Somewhere out there is a competitor, unborn and unknown, that will render your business model obsolete.”
In the digital age, the Internet is that bullet for companies and industries across the board. Here are five traditional models that might not survive an online world:
The American University. All signs point to cheap online education as a major threat to the university model. The U.S. Department of Education recently released a study that found a significant amount of online education strategies are better for student-achievement than a bricks-and-mortar, face-to-face environment. An April article in The Chronicle of Higher Education said universities have a financial weakness in lower-division undergraduate education — move those classes online, and the model begins to unravel. In a sign of that trend, the Department of Education is planning to make free online classes available for community colleges nationwide. Think the Internet can’t replicate a classroom in an all-virtual setting? At some level, it already is. It would be a disturbing trend for traditional universities to lose stability because of it.

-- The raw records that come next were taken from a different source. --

| Compound | Method | Remark | Estimated Tauc gap [eV] |
|---|---|---|---|
| a-Si0.82Y0.11Ge0.07O1.945 | ML-r2SCAN with HSE06's shift | a learned potential made the glass; this method failed a lab check | 6.42 |
| a-Hf0.46Ge0.42Sr0.12O1.88 | ML-r2SCAN with HSE06's shift | a learned potential made the glass; this method failed a lab check | 5.12 |
| a-Ta0.93Sr0.07O2.395 | ML-r2SCAN with HSE06's shift | a learned potential made the glass; this method failed a lab check | 4.67 |
| a-SiBOxNy (Si:B = 74:26, O:N = 70:30) | ML-r2SCAN with HSE06's shift | a learned potential made the glass; this method failed a lab check | 5.49 |
| a-As0.21Se0.72S0.07 | ML-r2SCAN with HSE06's shift | a learned potential made the glass; this method failed a lab check | 1.53 |
| a-Si0.11Sb0.58Te0.31 | ML-r2SCAN with HSE06's shift | a learned potential made the glass; this method failed a lab check | 0.36 |
| Ga0.41Al0.23Ge0.36 metallic glass | ML-r2SCAN with HSE06's shift | a learned potential made the glass; this method failed a lab check | 1.06 |
| amorphous Si74Nb17Ba7Y2 oxide | ML-r2SCAN with HSE06's shift | a learned potential made the glass; this method failed a lab check | 4.83 |
| a-Si0.45B0.37Ca0.18O1.635 | ML-r2SCAN with HSE06's shift | a learned potential made the glass; this method failed a lab check | 7.08 |
| amorphous Sn13Si5Se75Te7 | ML-r2SCAN with HSE06's shift | a learned potential made the glass; this method failed a lab check | 1.19 |
| a-Zr0.79La0.14Hf0.07O1.93 | ML-r2SCAN with HSE06's shift | a learned potential made the glass; this method failed a lab check | 5.15 |
| a-Ge0.4Si0.45Te0.15 | ML-r2SCAN with HSE06's shift | a learned potential made the glass; this method failed a lab check | 0.70 |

At the ML-r²SCAN+rVV10 with HSE06 band edges level, Ag₂BaGeS₄(110) grown on SrAl₄O₇(001) shows a valence-band offset (Ag₂BaGeS₄ minus SrAl₄O₇) of 2.65 eV.
According to ML-r²SCAN+rVV10 with HSE06 band edges, AgCl(110) grown on GaPO₄(101̄0) has a valence-band offset (AgCl minus GaPO₄) of 3.92 eV.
Within ML-DFT-r2SCAN, monoclinic CaGa$_4$O$_7$ [C2/c, monoclinic] (at 300 K) is found to have a lattice thermal conductivity of 7.0 W/(m K). Within ML-r²SCAN+rVV10, Cs2O [Fm-3m] (at 300 K) is found to have a lattice thermal conductivity of 1.62 W/(m K). Within ML-r²SCAN+rVV10, rhombohedral Cd$_3$P$_2$Se$_2$Th [R3m, rhombohedral] (at 300 K) is found to have a lattice thermal conductivity of 4.0 W/(m K). Within ML-DFT-r2SCAN, monoclinic B$_7$LaMo$_4$O$_{24}$ [P2$_1$, monoclinic] (at 300 K) is found to have a lattice thermal conductivity of 1.16 W/(m K). rhombohedral Br$_5$Gd$_3$O$_{20}$Te$_5$Y$_2$ [R3, rhombohedral] (at 300 K) was studied in ML-DFT-r2SCAN, where its lattice thermal conductivity equals 0.95 W/(m K). Within ML-r²SCAN+U, Bi2CdMnO6 [R3] (at 300 K) is found to have a lattice thermal conductivity of 2.30 W/(m K). orthorhombic Ac$_2$B$_4$BaO$_{10}$ [Cmcm, orthorhombic] (at 300 K) was studied in ML-DFT-r2SCAN, where its lattice thermal conductivity equals 2.74 W/(m K). spinel Cr$_2$HgS$_4$ (at 300 K) was studied in ML-DFT-r2SCAN, where its lattice thermal conductivity equals 5.9 W/(m K). Within ML-DFT-r2SCAN, monoclinic CuO$_8$W$_2$Y [C2/c, monoclinic] (at 300 K) is found to have a lattice thermal conductivity of 2.16 W/(m K). tetragonal CdCu$_2$O$_4$ [I4$_1$/a, tetragonal] (at 300 K) was studied in ML-DFT-r2SCAN, where its lattice thermal conductivity equals 8.9 W/(m K). Within ML-r²SCAN+U, tetragonal Fe$_2$MgO$_8$Si$_2$Zn [I$\bar{4}$m2, tetragonal] (at 300 K) is found to have a lattice thermal conductivity of 6.0 W/(m K). Within ML-r²SCAN+rVV10, orthorhombic BaCaMgP$_2$ [Cmc2$_1$, orthorhombic] (at 300 K) is found to have a lattice thermal conductivity of 3.09 W/(m K). tetragonal C$_2$HgMnO$_6$ [P$\bar{4}$, tetragonal] (at 300 K) was studied in ML-r²SCAN+U, where its lattice thermal conductivity equals 1.72 W/(m K). Within ML-DFT-r2SCAN, orthorhombic CeHf$_3$Li$_8$N$_8$ [Aea2, orthorhombic] (at 300 K) is found to have a lattice thermal conductivity of 5.7 W/(m K). triclinic Ba$_4$Mn$_2$O$_5$S$_5$Te$_2$ [P$\bar{1}$, triclinic] (at 300 K) was studied in ML-DFT-r2SCAN, where its lattice thermal conductivity equals 1.20 W/(m K). Within ML-DFT-r2SCAN, monoclinic Lu$_2$Mn$_2$O$_7$ [C2/m, monoclinic] (at 300 K) is found to have a lattice thermal conductivity of 5.8 W/(m K).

## nickel ditelluride/ML tungsten diselenide
ML-r²SCAN+rVV10 results
unrelaxed work of separation: 0.30 J/m²

## SrLaCVO6 (Pc), neutral O vacancy, O-rich
ML-r²SCAN+U results
defect formation energy: 4.74 eV

## ZrNi2Ga contact on germanium(001)
ML-r²SCAN results
interface energy: 0.37 J/m²

## Sr2PN3 (Cmc21), (100) surface, from the bulk band edges
ML-HSE06 results
ionization potential: 2.41 eV

## osmium(0001)/Ta-ended tungsten carbide-type tantalum nitride (10−12)
ML-r²SCAN+rVV10 results
remark: this method failed a lab check
work of separation: 5.02 J/m²

## Ba2Mg2AsPF2 (P-42c)
ML-r²SCAN results
energy of formation: -2.32 eV per atom

## amorphous zirconia with a largely disordered Ru3Hf metal gate
ML-r²SCAN results
remark: a learned potential made the glass; this method failed a lab check
effective work function: 4.05 eV

## amorphous Zr54La25Nb21 oxide
ML-r²SCAN with HSE06's shift results
remark: a learned potential made the glass; this method failed a lab check
estimated Tauc gap: 4.61 eV

## amorphous As58Se42
ML-r²SCAN+rVV10 results
remark: a learned potential made the glass
formation energy: 0.02 eV/atom

## nickel(110)/ML tin monoxide
ML-r²SCAN+rVV10 with HSE06 band edges results
remark: this method failed a lab check
electron barrier: 1.95 eV

## Ni3Sb2 (Ibam)
ML-r²SCAN results
plasma frequency: 4.10 eV

## LuB3O6 (Cc)
ML-HSE06 results
estimated band gap: 7.09 eV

Porn. A 2009 MSNBC article reported that adult film companies are under increasing pressure from two competitors familiar to the newspaper industry: free online content driving prices down and user-generated content. This is probably a bigger deal than it seems, since it’s mathematical that an increasingly under-regulated, underground adult film industry could lead to more child pornography.
Investigative journalism. Even after producing the Pulitzer-Prize-winning series on the Maricopa County Sheriff’s Office, the East Valley Tribune cut staff and production days and ceased circulation. The best for-profit investigative media in the country continue to lose business since the old model of investigative reporting was essentially subsidized by the cheaper-to-produce news. The good news is that nonprofit journalism like ProPublica seems to be flourishing — it’s the best we can hope for because it’s unlikely that objective investigative journalism will ever be profitable.
Non-invasive marketing. Every successful online marketing campaign uses detailed user information to be effective, with good reason — banner ads are hardly effective. The old adage that half of one’s advertising goes to waste is growingly obsolete, and we can all expect an increase in privacy-invasive marketing that targets our personal data and available history. This is probably a worthy trade-off since we pay with our privacy for less than what it would cost to actually buy our online content.
TV shows. The Wall Street Journal reported this summer that Hulu, the leader in online television, makes about 18 cents off every person who watches an episode of “The Simpsons.” That number is a disaster compared with the 54 cents FOX Broadcasting makes from someone watching the show on a primetime Sunday night. As long as the Internet is the future of television, TV shows are going to see enormous losses, and a 66 percent drop looks unsustainable.
Losing most of these business models could be considered progress — the benefits of an online world will probably eventually justify the demise of every company that the Internet destroys. But it’s going to take a lot to replace the status quo.